If there is no irrigation, 5 GPM is usually plenty for each house. If there is any irrigation, you size the pump for that, as the houses will be a smaller load. 600' distance is nothing as long as the pipe is large enough and it is not going uphill. With a 10 GPM flow rate and 600' of 1 1/4" poly pipe, you will only lose 4.6 PSI to friction loss. At 5 GPM flow 1" pipe is about the same loss.

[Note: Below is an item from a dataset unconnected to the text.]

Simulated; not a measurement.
{"property": "capture of carriers at a defect's level", "host": "α-Al₂O₃", "formula": "Al2O3", "space_group": "R-3c", "defect": "P on a site of O", "symbol": "P_O", "level": "(+4/+3)", "series": ["Capture at the levels of P_O in α-Al₂O₃", "Capture at the (+4/+3) level of P_O in α-Al₂O₃, alone and with a neighbouring defect", "Capture at the (+4/+3) level of defects on a site of O in α-Al₂O₃", "Capture at the (+4/+3) level of P on an anion's site, in several hosts"], "method": "Every value is calculated by DFT, and not measured, in our plane-wave PAW DFT code. Each is under its method's name: the screened hybrid HSE06; DD-r²SCAN, which is r²SCAN with a share of 1/ε∞ = 0.322 of unscreened exact exchange; the middle-range hybrid HISS; or plain r²SCAN, whose gap is too narrow. The cell has 190 sites, on r²SCAN's lattice, with one mean-value k-point and smooth cutoffs centred on 510 eV (HSE06 and HISS) and 540 eV (DD-r²SCAN and r²SCAN). Each charge's start came from a search of many sites, shapes and spins in r²SCAN and HSE06. HSE06 relaxed those starts. To find two states that a downhill path joins, one charge's structure is then given the other charge and relaxed. Each method relaxed both states at those spins, and followed each along the line through the minima, with closed shells kept unpolarised. Lower electronic states were searched for at both minima's structures, and not at the other points. The points take a looser SCF tolerance than the default, which moved a test's energy by under 0.2 meV. Where the carrier leaves its orbital on the defect, the difference of the two curves is extended as a straight line. Levels have Kumagai and Oba's correction (Phys. Rev. B 89, 195205), and count from that method's own band edges. The ions beyond the cell are added, as a second vibration that a point charge displaces, to the relaxation energies, Huang–Rhys factors, light, barriers and cross-sections. Cross-sections follow Alkauskas, Yan and Van de Walle (Phys. Rev. B 90, 075202), on each method's anharmonic curves. All take HSE06's electron–phonon coupling with the bands within 26 meV of the edge, uncorrected for the cell's charge, and a point charge's Sommerfeld factor at HSE06's harmonic mean mass. That analysis is by our own code. There is no spin–orbit coupling, dispersion term, vibrational entropy or narrowing of the gap by vibrations.", "lab_check": {"result": "This kind missed most of the marks that were set before it was compared with measurements. Only its levels passed. The figures are HSE06's, mostly for Si, Ge and GaN, and no gate oxide or silicon nitride was checked.", "levels": "Passed in HSE06 and DD-r²SCAN, and missed in the other two. 55 of 57 were found, and missed by 0.13 eV on average (10% of the gap), and by up to 0.67. DD-r²SCAN's missed by 0.13, HISS's by 0.18 and r²SCAN's by 0.28. Differences within a host missed by 0.14 eV, which is 90% of their mean size, though those over 0.2 eV had the right sign in 93% of pairs. The only three in oxides (Ga₂O₃ and ZnO) were all about 0.4 eV too shallow (34 to 71% of their depth). HSE06's gaps of GaN and AlN are 8% too narrow, and the other hybrids' 5 to 16% too wide. Oxides' gaps may be further off.", "relaxation_energies": "Missed. 20 were too large by 0.17 eV on average (53% of the measured mean), as an offset and not a factor, and the other hybrids' were larger still. In GaN about 0.07 eV of that comes from how the measured ones are defined. Changes within a host were good to 28%, and those over 0.1 eV had the right sign in 96% of pairs. Ten phonon energies were 37% too low, largely as they leave out the ions beyond the cell.", "light": "Missed. All 16 energies were too low, by 0.45 eV on average (17%; DD-r²SCAN's missed by 12% and HISS's by 11%) and by up to 1.3 in ZnO, though changes over 0.2 eV within a host all had the right sign. Ten widths in GaN were within 11% on average, but their order was unreliable.", "cross_sections": "Missed badly. 30 of 44 got a value. The 16 that release under three times their relaxation energy were off by a median factor of 10, and by up to 10⁵. The other 14 were off by a median factor of about 6,000, and by up to 10¹⁰ or more, nearly all too low, as were all 7 at attractive centres.", "barriers": "Missed. The cross-sections' own had a value for only 11, which missed by 0.02 eV on average, or as much as their size. Of the 16 classical barriers on the curves, 8 were under 0.1 eV, and the rest were 0.12 to 2.3 eV. So a high barrier or a small cross-section here doesn't show that the real capture is slow."}, "known_error": "A random sample, of 69 levels of 25 defects, was repeated in HSE06 in a cell about twice as large, at one k-point. In gaps over 2 eV the levels moved by 0.3% of the gap on average, the relaxation energies by 1.5% of their mean and the barriers by 5% of theirs. In narrower gaps those were 1.3%, 7% and 27%, the last mostly in a few cases. Cross-sections typically moved under twofold, but at worst by over 10⁵ (in Ge). Searching 26 crossings in all coordinates changed their barriers by about 20% of their mean, and lowered 5 by over 0.1 eV. In a small cell, VASP's HSE06 repeated 172 sums of the two relaxation energies to 0.3% of their mean in the wider gaps, and to 0.5% in the narrower. In one more it ended in another electronic state, and was 55% higher. Searching 47 defects again, with three times the random moves, found a state that was over 0.1 eV lower at 5 of their 154 stable charges (3%), all in oxides.", "definitions": "Q is the mass-weighted distance along the straight line from the higher charge's minimum (x = 0) to the lower's (x = 1). A charge's relaxation energy is its energy at the other's structure above its own minimum. Its phonon energy is from the cell's curvature along Q about that minimum, and its Huang–Rhys factor counts the phonons in its relaxation. A barrier on the curves is the least classical energy at which the two states meet, with the carrier at its band's edge. Tunnelling or a crossing off the line can make a real activation energy far lower, and a repulsive centre's field adds to it. Marcus's is (released − λ)²/4λ, for the mean relaxation energy λ, where the two are within twofold. A capture is inverted if it releases more than the final charge's relaxation energy. Light's energies are vertical ones, between the level and that band's edge. They're given where they lie in the gap and both charges keep the carrier on the defect, and don't show that it glows. A width is at half height, for a Gaussian. A cross-section is for direct capture by many phonons alone, into one final structure, and is the coefficient over √(3kT/m), with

Your water supply does not come from a pressure tank. Even a large 80 gallon size tank only holds about 20 gallons of water. 20 gallons won't go very far for a house that uses 300+ gallons per day, much less two houses, or irrigation demands. You have millions of gallons in the well, and that is where your water supply comes from. All a pressure tank is for is to limit the number of on/off cycles for the pump. No matter how large a pressure tank you have, the pump and well still have to be able to supply the water needed, or you will need a cistern type storage tank as jadnashua suggested.
Now that you have two houses on the pump the number of pump cycles will double. So you either need a larger pressure tank to reduce the cycles, or a Cycle Stop Valve to stop the cycling. With a CSV an 80 gallon tank is large enough for a city of 100,000 people, so a 10 gallon tank would be large enough for two houses.